◆ Document excerpt:
Distribution diagram of long and outward sloping cracks of slope on the left side of spillway tunnel outlet. 1. Dengying Formation grey–light grey thick layer dolomite; 2. Guanyin Rock Formation gray thin layer dolomite with thin layer and extremely thin layer shale; 3. Gray thin layer dolomite (specifically refers to the lower reaches of the Huashangou fault in the left bank of the Lixue Formation); 4. Gray, brick red interlayer with thin layer limestone; 5. Geological faults; 6. Lithologic boundary; 7. Cracks in incline slope; 8. Outside slope cracks.

The main engineering geological defects exposed during the excavation of the slope included blockwork, fractures outside the slope, the Huashangu fault (F6), and poor rock masses. A total of 33 cracks were found on this slope, of which only 6 were rock deformation cracks (see Fig. 4), which were found in late April 2014 and mid-June 2016, respectively. These rock deformation cracks are all located in the local ridge-like prominence above the opening line downstream of the F6 fault, with rough fracture surface, extension length of about 10 m, crack opening width less than 4 cm, and depth less than 0.4 m, all extending into the subsurface rock mass. The causes are mainly related to the slope relaxation and deformation. The remaining 27 cracks are all shotcrete cracks, mainly distributed on the stripped slope and engineered slope surface near the F6 fault, with rough crack surfaces, visible extension lengths less than 12 m, crack opening widths less than 4 cm, and maximum visible depths less than 0.1 m. They are only exposed to the shotcrete, but do not extend into the rock mass. The reasons are mainly related to the shrinkage of concrete, temperature changes and other factors.

Figure 4

Rock cracks during slope excavation.

◆ Description of the task: According to the excerpt on slope cracks at the spillway tunnel outlet, how many of the 33 cracks found on the slope were shotcrete cracks?

◆ Excerpted records:
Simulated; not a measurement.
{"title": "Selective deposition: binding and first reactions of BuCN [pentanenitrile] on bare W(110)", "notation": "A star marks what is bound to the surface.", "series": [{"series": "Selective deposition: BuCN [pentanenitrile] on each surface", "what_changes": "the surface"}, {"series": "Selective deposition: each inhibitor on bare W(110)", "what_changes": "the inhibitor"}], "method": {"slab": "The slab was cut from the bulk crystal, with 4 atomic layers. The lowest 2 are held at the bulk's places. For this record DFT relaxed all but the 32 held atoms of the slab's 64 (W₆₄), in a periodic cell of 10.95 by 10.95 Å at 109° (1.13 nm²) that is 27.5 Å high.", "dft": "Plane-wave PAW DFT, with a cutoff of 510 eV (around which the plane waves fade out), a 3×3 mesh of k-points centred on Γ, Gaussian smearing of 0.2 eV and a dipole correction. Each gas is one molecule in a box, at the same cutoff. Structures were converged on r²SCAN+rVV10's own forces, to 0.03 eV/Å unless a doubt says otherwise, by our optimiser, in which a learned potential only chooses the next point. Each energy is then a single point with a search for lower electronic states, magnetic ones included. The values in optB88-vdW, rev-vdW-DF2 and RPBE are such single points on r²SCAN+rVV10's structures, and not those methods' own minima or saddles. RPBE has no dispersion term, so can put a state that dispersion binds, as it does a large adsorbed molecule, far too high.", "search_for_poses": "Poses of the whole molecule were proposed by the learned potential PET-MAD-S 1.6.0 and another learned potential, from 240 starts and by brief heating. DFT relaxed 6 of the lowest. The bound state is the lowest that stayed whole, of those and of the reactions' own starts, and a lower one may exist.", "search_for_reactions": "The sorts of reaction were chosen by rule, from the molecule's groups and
==
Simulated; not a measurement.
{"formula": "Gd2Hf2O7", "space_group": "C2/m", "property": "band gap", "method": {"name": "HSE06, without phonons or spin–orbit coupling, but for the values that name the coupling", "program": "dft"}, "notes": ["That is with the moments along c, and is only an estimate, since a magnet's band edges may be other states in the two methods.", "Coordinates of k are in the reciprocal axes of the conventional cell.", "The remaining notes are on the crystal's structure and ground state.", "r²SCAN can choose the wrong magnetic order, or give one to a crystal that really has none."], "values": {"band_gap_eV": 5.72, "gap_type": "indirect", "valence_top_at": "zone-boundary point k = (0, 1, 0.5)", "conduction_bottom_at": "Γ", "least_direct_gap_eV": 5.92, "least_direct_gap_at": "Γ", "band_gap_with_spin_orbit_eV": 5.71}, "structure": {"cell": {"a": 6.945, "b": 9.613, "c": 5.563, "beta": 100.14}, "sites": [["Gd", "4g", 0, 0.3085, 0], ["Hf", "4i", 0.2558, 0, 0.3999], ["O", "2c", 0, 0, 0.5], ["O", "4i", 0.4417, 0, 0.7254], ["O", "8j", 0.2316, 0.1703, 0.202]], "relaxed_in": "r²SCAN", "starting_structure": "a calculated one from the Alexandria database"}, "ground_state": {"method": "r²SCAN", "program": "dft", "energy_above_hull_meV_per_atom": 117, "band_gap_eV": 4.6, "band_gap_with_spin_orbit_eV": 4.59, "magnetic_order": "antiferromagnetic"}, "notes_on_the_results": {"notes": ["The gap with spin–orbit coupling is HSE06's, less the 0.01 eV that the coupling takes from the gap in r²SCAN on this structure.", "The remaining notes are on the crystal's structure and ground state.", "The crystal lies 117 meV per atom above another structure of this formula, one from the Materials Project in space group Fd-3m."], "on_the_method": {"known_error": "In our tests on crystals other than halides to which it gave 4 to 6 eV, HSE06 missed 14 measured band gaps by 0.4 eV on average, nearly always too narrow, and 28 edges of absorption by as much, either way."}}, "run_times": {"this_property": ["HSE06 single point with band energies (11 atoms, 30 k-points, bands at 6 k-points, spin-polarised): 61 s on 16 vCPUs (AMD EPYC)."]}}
* * *
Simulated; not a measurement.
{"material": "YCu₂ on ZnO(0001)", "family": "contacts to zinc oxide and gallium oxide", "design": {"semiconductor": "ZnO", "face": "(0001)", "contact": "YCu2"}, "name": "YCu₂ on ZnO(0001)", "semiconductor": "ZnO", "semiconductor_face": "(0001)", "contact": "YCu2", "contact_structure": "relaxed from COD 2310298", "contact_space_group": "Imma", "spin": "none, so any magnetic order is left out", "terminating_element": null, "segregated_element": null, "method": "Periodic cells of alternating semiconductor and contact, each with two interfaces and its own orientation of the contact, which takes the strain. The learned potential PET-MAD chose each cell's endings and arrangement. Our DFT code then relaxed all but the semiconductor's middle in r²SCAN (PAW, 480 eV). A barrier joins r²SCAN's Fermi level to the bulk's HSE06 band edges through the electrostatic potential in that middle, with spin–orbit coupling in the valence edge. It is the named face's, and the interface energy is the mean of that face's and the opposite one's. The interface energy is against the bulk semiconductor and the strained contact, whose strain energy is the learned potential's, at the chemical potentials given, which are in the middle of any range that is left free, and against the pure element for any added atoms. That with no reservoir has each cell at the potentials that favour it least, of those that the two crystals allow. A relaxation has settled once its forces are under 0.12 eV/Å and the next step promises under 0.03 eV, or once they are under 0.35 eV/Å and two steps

◆ Problem solution: 27 of the cracks were shotcrete cracks.